I Almost Bought a Book Today: Why I’m Friends With Amazon

Peter Brantley -- February 28th, 2012

The majority of my fiction recommendations come from my father, a retired literature professor. He recently suggested that The Time in Between by the Spanish author Maria Dueñas was a worthwhile read, and so I scurried online to check it out. It’s available as an ebook at $12.99. That’s an agency price; the book is published in the U.S. by Simon & Schuster. I didn’t purchase it; digital books beyond $10.00 are generally unacceptable to me. (My partner bought a copy of the title in Spanish, El Tiempo entre costuras, for $9.99 for the Kindle; this edition is not distributed by Simon & Schuster).

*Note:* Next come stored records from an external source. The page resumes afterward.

First-principles data

Compound; Symmetry; System; Method; Result
HfZr₂Co₃Ni₃Ga₃; No. 44; -; r²SCAN; "DOS within ~0.4 eV of EF 0.263 states/eV per atom; spin polarization near the Fermi level 36.76 %; largest local magnetic moment (spin contribution) 1.504 μ_B"
Pd₄Sn; No. 10; -; PBEsol; DOS within ~0.4 eV of EF 0.546 states/eV per atom
As; No. 164; -; rVV10; "DOS within ~0.4 eV of EF 0.153 states/eV per atom; maximum phonon frequency at Γ (simulation cell) 278.6 cm⁻¹"
NbCrC₂; No. 123; -; LDA (VWN); "DOS within ~0.4 eV of EF 0.680 states/eV per atom; spin polarization near the Fermi level 38.12 %; largest local magnetic moment (spin contribution) 1.645 μ_B"
Cr₂IrAu₅; No. 139; -; LDA; "DOS within ~0.4 eV of EF 0.709 states/eV per atom; spin polarization near the Fermi level 64.73 %; largest local magnetic moment (spin contribution) 3.373 μ_B"
ZrPtZnIn; No. 44; -; HSEsol; DOS within ~0.4 eV of EF 0.294 states/eV per atom
Sc₂IrNi; No. 65; -; optB88-vdW; DOS within ~0.4 eV of EF 0.564 states/eV per atom
WSO₂; No. 65; -; r²SCAN; "DOS within ~0.4 eV of EF 0.256 states/eV per atom; maximum phonon frequency at Γ (simulation cell) 930.3 cm⁻¹"
HfTi₂V₆Mn₃; No. 71; -3.6% biaxial strain parallel to (001), zero out-of-plane strain; HSE06; "DOS within ~0.4 eV of EF 0.612 states/eV per atom; strain energy per atom 54.45 meV per atom; half-trace of the in-plane stress tensor (compression negative) -19.48 GPa"
Nb₂CN; No. 44; -; r²SCAN; "DOS within ~0.4 eV of EF 0.486 states/eV per atom; maximum phonon frequency at Γ (simulation cell) 622.5 cm⁻¹; mixing energy relative to NbN and NbC in the P-6m2 structure -31.63 meV per atom"
TiTa₂C₂; No. 71; -; optB88-vdW; DOS within ~0.4 eV of EF 0.505 states/eV per atom
NbV₃Ni₄; No. 107; -; HSE06; "DOS within ~0.4 eV of EF 0.552 states/eV per atom; maximum phonon frequency at Γ (simulation cell) 317.5 cm⁻¹; mixing energy relative to NbNi and VNi in the P4/nmm structure 27.85 meV per atom"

There’s a backdrop to this story, as I did wind up getting the book another way. Both my father and I (as his digital tech support) are moving from Sony Reader to another platform for various reasons; my father was happy with his Sony device but it is breaking down. That’s a hard decision for me, because I am supportive of open standards; have labored for an open competitive marketplace in ebooks; and have served as a board member of the IDPF, which is responsible for EPUB and EPUB3, the dominant open standard for ebooks.

But as a consumer, I have to think about where my books are coming from and under what terms. No corporation works for me – they work for investors and shareholders – but sometimes interests more or less align. Amazon wants to sell things; the more things the better. Part of their strategy includes providing great customer service; putting downward pressure on prices; and generally providing an increasing number of services through the Amazon Prime subscription offering. That works for me; Amazon has my back as a consumer, at least for now. I would dearly love them to have a meaningful competitor, but that’s largely a longer term worry.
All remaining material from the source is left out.